Foreigners are coming in and buying up property
with anonymous shell companies
and some of that is perfectly legitimate
but some of it is clearly money laundering
and corrupt officials and other people using their cash
to park it in property and making it impossible
for the people who live there to afford it.
And our government is claiming
that it doesn't have enough money for infrastructure
or for healthcare or for police or for education
and at the same time, there's just huge amounts
of tax avoidance and tax evasion going on
through this secrecy world.
Worldwide tax authorities have collected
more than a half a billion dollars
based on the Panama Papers leak.
- [Narrator] Of the 214,000 entities identified
in the Panama Papers, about one half of them are located
in the British Virgin Islands.
How did this tiny area become such a huge tax haven?
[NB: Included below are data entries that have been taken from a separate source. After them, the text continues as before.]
Simulation summary

## amorphous InGaZnO4 (a-InGaZnO4), O atom (bonded to 2 In, 1 Ga and 1 Zn; 3.22 Å from the defect) at an O vacancy holding two H (charge +2; as one H on metal and a hydroxyl; the missing O was bonded to 3 In and 1 Zn; nearest metals In at 1.8 Å, Zn at 2.0 Å, In at 2.4 Å, In at 2.6 Å and Ga at 3.5 Å)
DFT-r2SCAN results
remark: such values missed their lab check; a learned potential made the glass; includes a lasting rearrangement of the glass
¹⁷O quadrupole coupling constant (C_Q): -3.11 MHz
quadrupolar asymmetry: 0.80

{"compound": "reaction Ir(acac)(CO)2* → Ir(acac)(CO)* + CO* on Ir(111)", "system": "acac: acetylacetonate", "method": "rev-vdW-DF2", "Ir-C separation at the saddle point for the dissociating bond [Å]": 2.91, "imaginary frequency of the transition state (magnitude, rigid slab) [1/cm]": 33, "net atomic Bader charges summed over the adsorbate in the transition state [e]": -0.07, "ZPVE correction to the forward barrier height [eV]": -0.02}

Mossack Fonseca is a Panama based law firm founded in 1977.
After instability in Panama was pushing clients away
during the '80s, the firm discovered
the British Virgin Islands were ripe new territory
for anonymous shell companies.
- Their vision was to be McDonald's
of the offshore system, right?
It was high volume, low cost
and so they were going to pump out
these anonymous shell companies and make them available
to a wider audience.
In the beginning, that's a great business model, right,
because all you're doing is
you create this anonymous shell company, you give it a name,
you don't care who actually is behind it and you stick it
in a folder and you forget about it
until a year passes and it's time to invoice
for the renewal.
Later on, there's more vetting.
Governments start to realize that these are being used
by criminals and money launderers and things like that
and so they say, "We need more information."
And I asked Jurgen Mossack, "Did you ever see that wonderful
"I Love Lucy episode where she's in the chocolate factory
"and she's trying to keep up with the conveyor belt
"and it's going faster and faster?"
And he said, "Yes."
It was very much like that at a certain point.
- [Narrator] So we know it's a big problem
but how is this still happening?
- There's a lot of bureaucratic inertia and timidity
in the IRS for sure.
But another big part of it is that Congress has eviscerated
the IRS and they've starved it of funds, there's been a lot
of retirements and so you've deliberately hobbled the IRS
and made it impossible for them to go after this kind
of tax evasion.
A lot of this information is being held in banks
and in jurisdictions where they do not cooperate
with US authorities easily.
The only way that the IRS can really figure out
what's going on is through these leaks.
And it's really these leaks in recent years
that have allowed the IRS and the rest of the public
to really get a vision of how this system works
and how big it is, how all-encompassing.
It's gonna take people being aware
that the reality is we don't have to accept the austerity
that is being forced on us.
The Europeans are ahead of us on this because they got hit
very hard after the financial crisis.
There were major cutbacks in multiple countries.
And so when these leak investigations started coming out
and they found out that the mega wealthy amongst them
were not paying their fair share, people got very upset
about that and it really hasn't penetrated
in the United States quite as much
but I suspect that it will in the future.